Net neutrality is the idea that all traffic on the internet should be treated equally. This means your broadband provider, which controls your access to the internet, can't block or slow down the services or applications you use over the web. It also means your internet provider can't create so-called fast lanes that force companies like Netflix to pay an additional fee to deliver their content to customers faster.
Although there is broad agreement with the basic premise of Net neutrality, the FCC's rules have become a lightning rod for controversy because the commission reclassified broadband as a public utility. It's this issue that prompted telephone companies and cable operators to band together and sue the government. They argued the new classification lets the FCC impose higher rates and will discourage companies from building or upgrading their networks. The agency has said it has no intention of regulating rates or quashing innovative business models, arguing that it reclassified broadband only to ensure it could fight legal challenges that internet providers would lob its way in the future.
How did we get here?
The issue of how or even if the government should have rules to protect the internet has been percolating for more than a decade. The FCC had adopted a set of principles for an open internet in 2005. Three years later when the agency tried to reprimand Comcast for violating those principles, a federal court ruled the FCC had no authority to take such action. In 2010, the agency made good on its promise to protect the open internet with its first set of true Net neutrality regulations.

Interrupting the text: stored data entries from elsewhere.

First-principles data

Al4Ga3InSe8 (P3m1)
functional: LDA
computed direct band gap: 1.119 eV

PbAgSr (P-62m)
functional: r2SCAN
mass density: 7.877 g/cm^3
average nearest-neighbor distance: 3.148 Å
lattice parameter along the a axis: 8.366 Å
lattice constant c: 4.202 Å
⟨d_NN⟩ (Pb site, 12-fold coordination): 3.452 Å

AgPAsN (C2), C2 chemical order, 50% hetero-pairs
functional: LDA
remark: doubtful: it includes the strain energy of another functional's geometry
total-energy difference E − E(ordered I212121): 87.00 meV per atom

Mg2BeSeTe2 (Imm2), (010) plane strained biaxially by -2.4%
functional: r2SCAN
onset energy of strong light absorption (abs. coeff. 10/μm): 4.072 eV
reflectivity at 589 nm: 18.97 %
refractive index at 589 nm: 2.543
k (589 nm): 0.003
refractive index at 193 nm: 1.973
k (193 nm): 2.442

Fe3CaO4 (R-3c)
functional: r2SCAN
magnetic moment: 0.00 μB per atom

SnAlCu6 (P-6m2)
functional: r2SCAN
volume: 13.1 Å^3/atom

V6N (P-31m), on the lattice of Mn6N
functional: r2SCAN
mean density of states in a window of roughly ±0.2 eV centred on E_F: 1.133 states/eV per atom

YSc2GaC (P4/mmm)
functional: r2SCAN-L
formation energy: -0.69 eV atom⁻¹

Verizon challenged these rules in court, and in 2014, the court once again questioned the FCC's legal authority. But in a small victory for the FCC, the court acknowledged the agency's concern that large broadband providers might abuse their power and suggested employing a sounder legal argument based on the 1996 Telecommunications Act.

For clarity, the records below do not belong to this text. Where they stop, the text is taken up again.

First-principles data

GGA-PBEsol predicts that CuNi3Fe2 in P4/mmm (+1.5% biaxial strain in (110), no Poisson relaxation) has a magnetic moment of 1.12 μB/atom.
HSE gives PdNiF6 in R-3 (spins up-down-up-down) a magnetic moment of 0.00 μB/atom. Experimentally, PdNiF6 (LiSbF6 type, R-3) has a saturation moment per atom of 0.177 μB (4.2 K, magnetization vs 1/H).
GGA-PBEsol gives CuNiRh4 in P3m1 a magnetic moment of 0.25 μB/atom.
OFR2 gives Pd2Fe in Pnma a magnetic moment of 1.28 μB/atom.
HSE gives Mo2Y2O7 in Fd-3m (-1% biaxial strain parallel to (001)) a magnetic moment of 0.36 μB/atom.
TASK predicts that MnBeSe2 in I-42d has a magnetic moment of 0.00 μB/atom.
r²SCAN predicts that Ga5Mn2 in P4/mbm (-1.5% biaxial strain parallel to (001)) has a magnetic moment of 0.72 μB/atom. Measurements on unstrained Ga5Mn2 (P4/mbm) find a saturation moment per atom of 0.3871 μB (magnetisation measurement).
GGA-PBEsol gives FeCuGa2 in P4/mmm (+2.4% uniaxial strain along [001], other dimensions held) a magnetic moment of 0.41 μB/atom.
r2SCAN+D3(BJ) gives 1T-vanadium ditelluride in P-3m1 (FM spin arrangement) a magnetic moment of 0.43 μB/atom.
rVV10 predicts that VNbS2Se2 in P-3m1 has a magnetic moment of 0.14 μB/atom.
r²SCAN predicts that Ni3PtFe2Mn2 in I4mm (remark: doubtful: it relaxed to a cell whose proportions differ from the given one's by over 8%) has a magnetic moment of 2.02 μB/atom.
HSE12 predicts that Re6Fe7 in R-3m has a magnetic moment of 1.68 μB/atom.
r²SCAN gives Mn6S3SeTe2 in Cm a magnetic moment of 2.50 μB/atom.
r2SCAN-L predicts that A15 iron has a magnetic moment of 2.52 μB/atom. Measurements on Fe (bcc, Im-3m) find a saturation moment per atom of 2.219 μB.
HSE predicts that Sn2ZnRh4Fe in P4/mmm (remark: not the ground state) has a magnetic moment of 0.53 μB/atom.
MVS predicts that C10H24Cu2N4O8 in P-1 (external pressure of 2 GPa) (remark: not the ground state) has a magnetic moment of 0.00 μB/atom.
HSE predicts that HfZr3Co4Pt4In4 in P-43m (spins up-up-down-down) has a magnetic moment of 0.00 μB/atom.
optB86b-vdW predicts that MoCo6Nb in P4/mmm has a magnetic moment of 0.40 μB/atom.
LDA gives FeMnS2 in P-4m2 a magnetic moment of 0.12 μB/atom.
HSE predicts that NiPt2Rh3 in P3m1 (remark: not the ground state) has a magnetic moment of 1.05 μB/atom.
MS-B86bl predicts that GdNbO4 in C2/c has a magnetic moment of 1.17 μB/atom.
PBEsol+SOC gives Fe5Si in P-62m (+1% biaxial strain parallel to (0001)) a magnetic moment of 0.72 μB/atom.
LDA gives CrMn2 in Fd-3m (on the lattice of WMn2) a magnetic moment of 0.00 μB/atom.
GGA-PBEsol predicts that CuSr2Sb2O8 in C2/m (same cell size and shape as Sr2CuP2O8) (remark: doubtful: two programs disagree under PBEsol) has a magnetic moment of 0.08 μB/atom.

The FCC rewrote the rules in 2015, sparking public debate over how it should impose Net neutrality. The general public didn't start paying attention to this issue until June 2014. That's when comedian John Oliver devoted part of his HBO show, "Last Week Tonight," to accusing cable companies of shaking down regulators to get a rewrite of the rules. Thanks to Oliver's 13-minute rant, which called on viewers to flood the FCC with comments supporting an open internet, 4 million Americans contacted the agency, crashing its servers.

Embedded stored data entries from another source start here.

Simulation summary

Compound, Space group, System, measured, Functional, Remark, Result
SrCaMg4Bi4, P2/m, -, -, DFT (PBE), doubtful: it includes the strain energy of another functional's geometry, formation enthalpy -0.5 eV atom⁻¹
normal spinel CuGa2O4, -, -, "density = 6.17 g/cm³ (spinel, X-ray density), a = 8.31 Å (spinel)", DFT (PBE), -, volumetric mass density 5.892 g/cm3; mean distance to the closest neighbouring atom 2.003 angstrom; length of lattice vector a 8.443 angstrom; Cu-site bond length averaged over the 4 nearest neighbours 1.997 angstrom
monoclinic zirconium titanium palladium silicide (ZrTiPd2Si4), "Pm, No. 6", biaxially strained by -2% in the (100) plane, -, PET-OMAD-S (machine-learned potential), -, E_strained − E_unstrained 6.564 meV per atom; mean biaxial stress (tension positive) -3.513 GPa
hexagonal CuFe intermetallic, "P-6m2, No. 187", "-3% equibiaxial strain in (10-10), other strain components zero", "unstrained Fe0.5Cu0.5 (alloy, Fm-3m): ordered moment = 2.35 μB (for Fe, low-temperature saturation magnetization)", r2SCAN meta-GGA, -, density of states N(E) averaged over approximately E_F ± 0.2 eV 0.576 states/eV per atom; mean carrier speed at the Fermi energy 4.582 10⁵ m/s; spin polarization around the Fermi energy -48.88 %; maximum spin magnetic moment on a single atom 2.747 Bohr magnetons; E_strained − E_unstrained 26.57 meV per atom; mean biaxial stress (tension positive) -12.40 GPa
Si2GeN4, P21/m, -1% uniaxial strain along [100], -, DFT-LDA, -, hole eff. mass (directional harmonic avg.) 1.125 m_0; E_strained − E_unstrained 0.919 meV per atom; stress along the uniaxial loading direction (positive for tension) -2.575 GPa
trigonal Al3As2P, "P3m1, No. 156", -, -, HSE06 hybrid DFT, -, calculated minimum direct energy gap 2.862 eV
GeSb2SeTe3, -, "nanosheet, -1% uniaxial strain along the shortest lattice vector", -, DFT (PBE), doubtful, electron affinity 4.6 eV
monoclinic Ge3PbSSeTe2, "Pm, No. 6", -, -, PET-OMat-S (machine-learned potential), -, formation enthalpy -0.2 eV atom⁻¹
6H-Ba4O9Ta2, "P63/m, No. 176", biaxially strained by +2.4% in the (0001) plane, unstrained Ba4O9Ta2 (P63/m): volume = 17.83 Å³/atom (diffraction), r2SCAN meta-GGA, -, atomic volume 18 Å^3/atom
rhombohedral ordered Mg0.8Cd0.2S, "R3m, No. 160", -, -, r2SCAN meta-GGA, -, effective mass of electrons 0.28 m_0
cubic Na3S4Sb, "I-43m, No. 217", -, -, r2SCAN meta-GGA, -, hole eff. mass (directional harmonic avg.) 0.996 m_0
CuIn4, I4/mmm, -, -, r2SCAN meta-GGA, doubtful: it includes the strain energy of another functional's geometry, formation enthalpy 0.1 eV atom⁻¹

With the public rallying support for stricter regulations, President Obama threw his weight behind the plan to reclassify broadband. The issue has been politicized along strict party lines, with the two Republican FCC commissioners opposing the rules and the three Democratic commissioners supporting them.
After the commission passed the rules in 2015, the broadband and wireless industries quickly sued the government stating it did not have the authority to reclassify broadband. These groups contend that the regulation will stifle innovation and raise prices for consumers.